You need to vnconfig /rump/tmp/foo.img, not /tmp/foo.img.

OK, trying again with

export RUMP_SERVER=unix:///tmp/sock
export RUMPHIJACK=path=/rump,blanket=/dev/vnd:/dev/rvnd
export RUMPHIJACK_RETRYCONNECT=inftime
export LD_PRELOAD=/usr/lib/librumphijack.so

$ dd if=/dev/zero of=/rump/tmp/foo.img count=12000
12000+0 records in
12000+0 records out
6144000 bytes transferred in 27.818 secs (220864 bytes/sec)
$ ls -lh /rump/tmp
total 5.9M
-rw-r--r--  1 root  wheel  5.9M May 28 20:47 foo.img
$ vnconfig -l
vnd0: not in use
vnd1: not in use
vnd2: not in use
vnd3: not in use
$ vnconfig vnd0 /rump/tmp/foo.img
vnconfig: /dev/rvnd0d: VNDIOCSET: No such file or directory

Ah, you're right, you do need to blanket /tmp/foo.img since the path is passed to syscalls both via opendisk (which I assume uses open() or something like that) and via ioctl() which just hides the path in some covert ioctl protocol.
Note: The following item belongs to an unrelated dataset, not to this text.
antifluorite Ir₂P(100)/orthorhombic SrRuO₃(010) by r2SCAN+rVV10 => interfacial work of separation 3.21 J/m², minimum distance across the interface d_min 2.05 angstrom, V_CPD 0.398 eV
Calculated properties

Q: What does ωB97X-D3(BJ) give for gaseous SnMe3(OiPr)⁻ (doublet, anion of: isopropoxotrimethyltin) (remark: the ion is at best metastable)?
A: The largest C–Sn–O bond angle is 168 deg.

Since rumphijack doesn't see inside the ioctl parameter -- and let's not start teaching hijack about all gazillion ioctl parameters -- it cannot adjust the path.

btw, dd in your use case will be a lot faster if you specify bs=1m or so. 512 bytes is rather small since every call to write() is min 4 full context switches.

To try to avoid needing to solve the correct RUMPHIJACK incantation, I just
tried building a

RUMPPRG=        vnconfig
...
That looks like a missing prog_init().

Indeed - thanks! And then I get stuck down that avenue as NetBSD gdb
can't cope with pthread_sigmask as per PR bin/49662, so it seems that
HIJACK incantation is the only way forward... (or linux gdb I suppose)

Hijack or not, the syscall path on the client side is exactly the same (through rumpclient_syscall), so using a different route to get there will do nothing for solving the problem.

I thought I filed a PR on the subject of gdb+sigprocmask() failing like 4+ years ago, and I also thought it was fixed.

Why do you want to single-step the syscall path on the client side anyway? It does practically nothing interesting.